* _WHAT THE EXERCISE ASKS_:
Please answer these from the email thread on IPv6 address reputation, marking your answers the same way:
(a) Which prefix of the IPv6 address is said to have very much the same "administrative" properties as the /32 value of the IPv4 address?
(b) If the provider follows the standard recommendation to issue a /48, how many /64s does the abuser have to operate in?
(c) How many BGP entries are said to offer IPv6 connectivity?

* _DOCUMENT SEGMENT_:

╔══

On Apr 8, 2013, at 10:27 PM, joel jaeggli <joe...@bogus.com> wrote:

> On 4/8/13 9:18 PM, Douglas Otis wrote:
>> 
>> On Mar 31, 2013, at 1:23 AM, Doug Barton <do...@dougbarton.us 
>> <mailto:do...@dougbarton.us>> wrote:
>> 
>>> On 03/30/2013 11:26 PM, Christian Huitema wrote:
>>>>> IPv6 makes publishing IP address reputations impractical.  Since IP 
>>>>> address reputation has been a primary method for identifying abusive 
>>>>> sources with IPv4, imposing ineffective and flaky > replacement 
>>>>> strategies has an effect of deterring IPv6 use.
>>>> 
>>>> In practice, the /64 prefix of the IPv6 address has very much the same 
>>>> "administrative" properties as the /32 value of the IPv4 address. It 
>>>> should be fairly straightforward to update a reputation system to manage 
>>>> the /64 prefixes of IPv6. This seems somewhat more practical than trying 
>>>> to change the behavior of mail agent if their connectivity happens to use 
>>>> IPv6.
>>> 
>>> That only works insofar as the provider does not follow the standard 
>>> recommendation to issue a /48. If they do, the abuser has 65k /64s to 
>>> operate in.
>>> 
>>> What's needed is a little more intelligence about how the networks which 
>>> the IPv6 addresses are located are structured. Similar to the way that 
>>> reputation lists nowadays will black list a whole /24 if 1 or a few 
>>> addresses within it send spam.
>>> 
>>> The problems are not insoluble, they're just different, and arguably more 
>>> complex in v6. It's also likely that in the end more work on reputation 
>>> lists will provide less benefit than it did in the v4 world. But that's the 
>>> world we live in now.
>> 
>> Dear Doug,
>> 
>> Why aggregate into groups of 64k prefixes?  After all, this still does not 
>> offer a practical way to ascertain a granularity that isolates different 
>> entities at /64 or /48.  It is not possible to ascertain these boundaries 
>> even at a single prefix.  There is 37k BGP entries offering IPv6 
>> connectivity.  Why not hold each announcement accountable and make 
>> consolidated reputation a problem ISPs must handle?  Of course, such an 
>> approach would carry an inordinate level of support and litigation costs due 
>> to inadvertent collateral blocking.  Such consolidation would be as 
>> impractical as would an arbitrary consolidation at /48.

╚══

* _EXTRACTED ENTRIES_:
╔══

DFT results

Within hybrid DFT (HSE06), AgNbN2 (space group R-3m, No. 166) is found to have a theoretical Eg^dir of 1.841 eV.

In experiments on unstrained AlN (P63mc), the band gap is 6.02 eV. AlN (space group Fm-3m, No. 225) (-1.5% uniaxial strain parallel to [001]) was studied in r²SCANh, where its theoretical energy band gap equals 6.2 eV.

Within DFT-PBEsol, ordered Zr0.5Ti0.5PdSi (space group R3m, No. 160) (+0.8% (11-20) biaxial strain) is found to have an absorption edge at α = 10 μm⁻¹ of 1.501 eV, a power reflection coefficient at 589 nm of 59.54 %, a n(589 nm) of 5.272, a k (589 nm) of 3.575, a n(193 nm) of 1.370 and a k (193 nm) of 2.706.

Within hybrid DFT (HSE06), ordered Mg0.5Zn0.5LaSn (space group Immm, No. 71) (remark: without LO-TO splitting) is found to have a highest optical phonon frequency at Γ of 239 cm⁻¹.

╚══

* _YOUR SOLUTION_:
(a) The /64 prefix
(b) 65k
(c) 37k